# [Goal of the exercise]
According to the text about the Mineral Hills Conservation Area, what can be seen from the upper quarry edge on a clear day?

# [Extract]

Mineral Hills Conservation Area Fifteen minutes from downtown Northampton exists a special place that seems a world apart from the nearby bustling cultural center. The Mineral Hills is a hilly forest with dramatic ridge-top views, wetlands, beaver ponds, and an abandoned rock quarry. There is an extensive wooded trail system here marked by signs and numbered intersections thanks to the Friends of the Mineral Hills. The trails pass by rock outcroppings and provide several different views of the large quarry, both from the bottom where you can peer into the rocky pools and a dramatic cliff-edge view from above. From the upper quarry edge, you can see the Mount Holyoke Summit House on a clear day. This is a great place for wildlife tracking, as porcupines are among the creatures who are likely to show their presence. The conservation lands are owned by the City of Northampton and portions are monitored by Kestrel through a Conservation Restriction. The Friends of Mineral Hills maintains the trails.

# [Data records]
ML-r2SCAN with HSE06 band edges gives oxygen-site nitrogen (NO) in ordered Mg0.75Zn0.25O (Cm) (remark: further charges may be stable) a (0/−) CTL above the VBM of 2.5 eV.

ML-HSE predicts that a sulfur-on-magnesium antisite defect (SMg) in spinel magnesium thioaluminate (remark: further charges may be stable) has a (0/−) CTL above the VBM of 2.3 eV.

ML-r2SCAN+rVV10 with HSE06 band edges predicts that a phosphorus-on-selenium antisite defect (PSe) in CaAlPSe (R3m) (remark: further charges may be stable) has a (0/−) CTL above the VBM of 0.5 eV.

ML-r2SCAN with HSE06 band edges predicts that oxygen-site aluminum (AlO) in Ba5Pt2O9 (P321) (remark: further charges may be stable) has a (0/−) CTL above the VBM of 1.8 eV.

ML-HSE gives cobalt-site vanadium in bismuth cobaltate (BiCoO3) (Pnma) (remark: further charges may be stable) a (0/−) CTL above the VBM of 1.9 eV.

ML-HSE predicts that antimony-site oxygen (OSb) in arsenopyrite-type rhodium diantimonide (remark: further charges may be stable) has a (0/−) CTL above the VBM of 0.0 eV.

ML-DD-RSH-CAM gives an interstitial hydrogen atom (H_i) in potassium hexaiodotellurate(IV) (K2TeI6) (P2_1/c) (remark: further charges may be stable) a (0/−) CTL above the VBM of 1.8 eV.

ML-DD-RSH-CAM predicts that sulfur-site selenium (SeS) in SrCu2GeS4 (P3_121) (remark: further charges may be stable) has a (0/−) CTL above the VBM of 2.9 eV.

ML-r2SCAN with HSE06 band edges predicts that fluorine-site sulfur (SF) in BaGaF5 (P2_12_12_1) (remark: further charges may be stable) has a (0/−) CTL above the VBM of 4.2 eV.

ML-r2SCAN with HSE06 band edges predicts that N on S's site in AgGaS2 (R3m) (remark: further charges may be stable) has a (0/−) CTL above the VBM of 0.2 eV.

ML-HSE gives N on S's site in CaB4S7 (Pmn21) (remark: further charges may be stable) a (0/−) CTL above the VBM of 0.4 eV.

ML-r2SCAN with HSE06 band edges predicts that oxygen-site nitrogen (NO) in Cu2Al2OS3 (C2) (remark: further charges may be stable) has a (0/−) CTL above the VBM of 0.8 eV.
Q: What does ML-DFT (r2SCAN) give for Pu5Zn6 (Immm)?
A: The longitudinal sound speed is 3.09 km/s.

Task: estimate the ML-DFT (r2SCAN) result for AuLa2Sn8 (P4/mmm).
Answer: longitudinal sound speed 3.21 km/s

{"formula": "In0.125Al0.875As0.3125P0.6875/Hg0.1875Zn0.8125S0.75Te0.25 on InP(001)", "xc": "ML-HSE06 + SOC", "remark": "this method failed a lab check", "electron barrier from the first layer into the second [eV]": -0.2}
{"formula": "(0001) rhombohedral actinium molybdenum oxide Ac6MoO12 surface", "sg": "R-3", "xc": "ML-DFT-r2SCAN", "ionization potential [eV]": 5.1}
{"formula": "α-germanium(IV) nitride", "case": "Ga replacing Ge (Ga_{Ge})", "xc": "an ML model of the study of a defect (r²SCAN, against HSE06's band edges, with one trapped carrier's self-interaction removed)", "remark": "further charges may be stable", "defect's formation energy in mid-gap, under the growth that favours it [eV]": 0.9}
{"formula": "cubic lanthanum yttrium selenide La6YSe8", "sg": "Fm-3m", "xc": "ML-r²SCAN+rVV10", "predicted band gap [eV]": 0.0}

Estimates, from a fitted model

Columns: ML-estimated band gap energy [electron-volts]; ML-estimated static relative permittivity; ML-estimated atomic volume [Å^3]
Na0.6Li0.4InO2: 3.9, 12.3, 11.64
CdHg4Si6Se6Br4N6: 2.5, 10.9, 22.7
In1.88Lu0.12Bi3Se7I: 1.2, 48.6, 28.6
Ag4SnTe4: 0.61, 16.3, 28.7
Pr2HfO5: 4.6, 18.6, 15.28
Cr2SiSnSe6: 0.8, 16.1, 22.8
RbEuH3: 2.2, 10.0, 19.77
MoRe0.001S1.999: 1.8, 12.4, 17.66
K2Nb4Se4O19: 3.6, 26.8, 15.21
CuAl0.1Ti0.9Se2: 0.74, 21.3, 19.81
Dy3Ga0.5Si0.8Sn0.2S7: 2.5, 16.3, 21.0
TiP12O20: 2.9, 7.3, 15.08
Ca2InPO6: 4.8, 13.4, 11.92
ScNb(MnS3)2 (Pm-3m): 1.0, 25.5, 19.02
Ca3S6Mo: 1.9, 11.6, 23.8
RbCo2BiCl2O3: 2.8, 9.4, 20.1
CsNb0.2Ta0.8Se2O7: 4.1, 20.8, 16.96
TbSb2PO8: 4.0, 11.9, 13.56
RbScSe2: 2.4, 13.1, 27.2
KYZnSe3: 2.5, 11.5, 27.2
TiCuN2: 1.0, 32.4, 10.83
Al0.9Ga0.1As0.78Sb0.22: 1.7, 11.2, 24.0
Tl2In2Se0.95Te0.05S3: 2.3, 33.1, 25.9
Sn0.96Co0.04O2: 3.7, 12.7, 11.77
K2Li9Cr6I2Cl31: 2.1, 6.7, 22.8
NaInS1.57Se0.43 (R-3m): 2.8, 14.9, 21.5
KCuNO4: 2.5, 5.9, 14.17
K6In18Sb2As3P15: 0.9, 15.0, 27.3
Hg3InAsSe3 (P21/c): 1.3, 20.1, 27.6
K0.75Cs0.25Cd4Ga5S12: 3.0, 9.5, 23.6
CsNb2S10P: 1.9, 8.5, 25.1
RbErZnO3: 4.4, 12.2, 15.46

# [Output below]
The Mount Holyoke Summit House can be seen from there.